To answer the questions in your comment below:
To compute the derivative of $f$, we compute $f(U+H)-f(U)$ and look for linear and higher order terms. We have $f(U+H)-f(U) = x^T HDU^Tx + x^TUDH^T x + f(H)$, the term $H \mapsto x^T HDU^Tx + x^TUDH^T x$ is linear (and continuous) in $H$, and the term $f(H)$ can be bounded by $K\|H\|^2$. Hence from the definition, we see that $f$ is differentiable at $U$, and the derivative applied to the direction $H$ is given by $Df(U)(H) = x^T HDU^Tx + x^TUDH^T x$. The derivative is a function $Df(U): \mathbb{R}^{n\times n} \to \mathbb{R}$, but cannot be written as a simply matrix multiplication of some matrix and $H$.

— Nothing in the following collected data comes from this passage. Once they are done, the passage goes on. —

Computed values

tetragonal beryllium selenide (BeSe) in P4/nmm (uniaxially strained by -1% along [100]) was studied in GFN1-xTB (tight binding), where its mean atomic volume equals 19 Å³/atom.

TaN in P-62m (at 4 GPa) was studied in PET-MAD-S 1.6 (machine-learned potential) (remark: without LO-TO splitting), where its highest phonon wavenumber at q = 0 (without LO–TO splitting) equals 730 cm⁻¹.

Within LDA, 1T-hafnium(IV) selenide (uniaxially strained by -0.8% along [1-100]) is found to have a mean atomic volume of 23 Å³/atom.

Within r2SCAN+rVV10, hexagonal ordered TiSe1.5Te0.5 in P-6m2 is found to have a volumetric mass density of 5.397 g/cc, an average nearest-neighbor distance ⟨dNN⟩ of 2.626 Å, a lattice parameter a of 3.547 Å, a c-axis lattice parameter of 25.99 Å and an average of the 6 shortest interatomic distances from the Ti site of 2.627 Å.

Within LDA+SOC, cubic ordered Ba0.25Sr0.75O in Pm-3m (ε_biax = -2% in the (001) plane) is found to have a ΔE vs. the undeformed cell of 9.932 meV per atom and a mean biaxial stress (tension positive) of -4.839 GPa.

CaLa2Cd3 in P4/mmm (on the lattice of CaLa2Zn3) was studied in PBEsol (remark: without LO-TO splitting), where its highest phonon wavenumber at q = 0 (without LO–TO splitting) equals 194 cm⁻¹.

Within PBEsol, orthorhombic NiV2 in Fmmm is found to have a transverse elastic wave velocity in the polycrystal of 3.164 km/s and a ΘD (elastic) of 463.3 K.

tetragonal LiPtTi4 in P4/mmm (ε_biax = -0.8% in the (110) plane) was studied in PET-OMat-S (machine-learned potential), where its mean atomic volume equals 17 Å³/atom.

Within r2SCAN, orthorhombic Ge3S2Se in Immm is found to have a calculated VBM–CBM gap of 0.0 eV.

Within PET-OMAD-S (machine-learned potential), rhombohedral AlIn2Sc2N5 in R3m (pressure: 2 GPa) is found to have a mean atomic volume of 11 Å³/atom.

ilmenite cadmium metastannate (ε_biax = +1.2% in the (10-10) plane) was studied in PBEsol, where its lowest ω_opt(Γ) (< 0 if imaginary) equals 99.11 cm⁻¹.

Within HSE06, MoPt3 in P63/mmc is found to have a mean atomic volume of 15 Å³/atom.

Within PET-MAD-S 1.6 (machine-learned potential), orthorhombic Al2Cu2Pt3Ag in Fmmm is found to have a polycrystalline shear modulus in the Voigt-Reuss-Hill approximation of 65.97 GPa, a Hill-averaged Young's modulus of 175.0 GPa, a highest phonon frequency at q = 0 for the cell used in the calculation of 282.2 cm⁻¹, an isotropic Poisson ratio (VRH) of 0.326, a vL (polycrystal) of 4.462 km/s and a transverse elastic wave velocity in the polycrystal of 2.265 km/s.

Within EAM (force field), PtFe2Pd in P4/mmm is found to have a mean atomic volume of 13 Å³/atom.

Within LDA, trigonal Sc3As2S in P-3m1 (remark: without LO-TO splitting) is found to have a highest phonon wavenumber at q = 0 (without LO–TO splitting) of 319 cm⁻¹.

Within r2SCAN, orthorhombic iridium monosilicide is found to have a compression modulus of 231 GPa.

hexagonal GaMo4C2As in P-6m2 was studied in LAK (remark: doubtful: it includes the strain energy of another functional's geometry), where its E_f equals -0.1 eV atom⁻¹.

Within r2SCAN, cubic YBa3 in Fm-3m is found to have a calculated VBM–CBM gap of 0.0 eV.

Zr2P2O in C2/m (-2% biaxial strain in the (100) plane) was studied in r2SCAN+SOC, where its N(E) within ~0.2 eV of EF equals 0.149 states/eV per atom, its ΔE vs. the undeformed cell equals 11.05 meV per atom and its mean biaxial stress (tension positive) equals -4.859 GPa.

Within r2SCAN, rhombohedral In4Sr2BaO9 in R32 (remark: without LO-TO splitting) is found to have a highest phonon wavenumber at q = 0 (without LO–TO splitting) of 674 cm⁻¹.

When unstrained RhAl (Pm-3m) is measured, the density is 8.1 g/cm³ (X-ray). B2 rhodium aluminide in Pm-3m (uniaxially strained by -1% along [110]) was studied in r2SCAN, where its volumetric mass density equals 8.204 g/cc, its average nearest-neighbor distance ⟨dNN⟩ equals 2.565 Å, its minimum first-shell distance around Rh equals 2.565 Å, its largest Rh–ligand distance in the first coordination shell equals 2.586 Å and its average transverse strain equals 0.283 %.

tetragonal PtMn2W in P4/mmm was studied in PBEsol, where its N(E) within ~0.2 eV of EF equals 0.779 states/eV per atom, its ⟨vF⟩ equals 3.804 10⁵ m/s, its spin polarization P close to the Fermi level equals -33.29 % and its largest local magnetic moment (spin contribution) equals 1.143 μ_B.

SrYIr4 in F-43m was studied in r2SCAN+SOC, where its mean atomic volume equals 19 Å³/atom.

Within PET-OMAD-S (machine-learned potential), rhombohedral Ga2In3As4P in R3m is found to have a compression modulus of 59 GPa.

The expression $Df(U)(H) = x^T HDU^Tx + x^TUDH^T x$ completely defines the derivative of $f$.
Now for a slight backtrack: While what I wrote above is correct, there is a sense in which you can write down a single object that represents the derivative.
From above, we can write (using properties of the trace operator) $Df(U)(H) = 2x^T HDU^Tx = \operatorname{tr} (2x^T HDU^Tx) = \operatorname{tr}( 2 DU^Txx^T H ) = \operatorname{tr}( (2 xx^T U D )^T H )$.
If one uses the Frobenius norm and the corresponding inner product, we see that we can write $Df(U)(H) = \langle 2 xx^T U D, H \rangle $, so we can write the gradient $\nabla f(U) = 2 xx^T U D$.
However, you must realise that this is not just a simple matrix multiplication, and that the trace is intimately involved.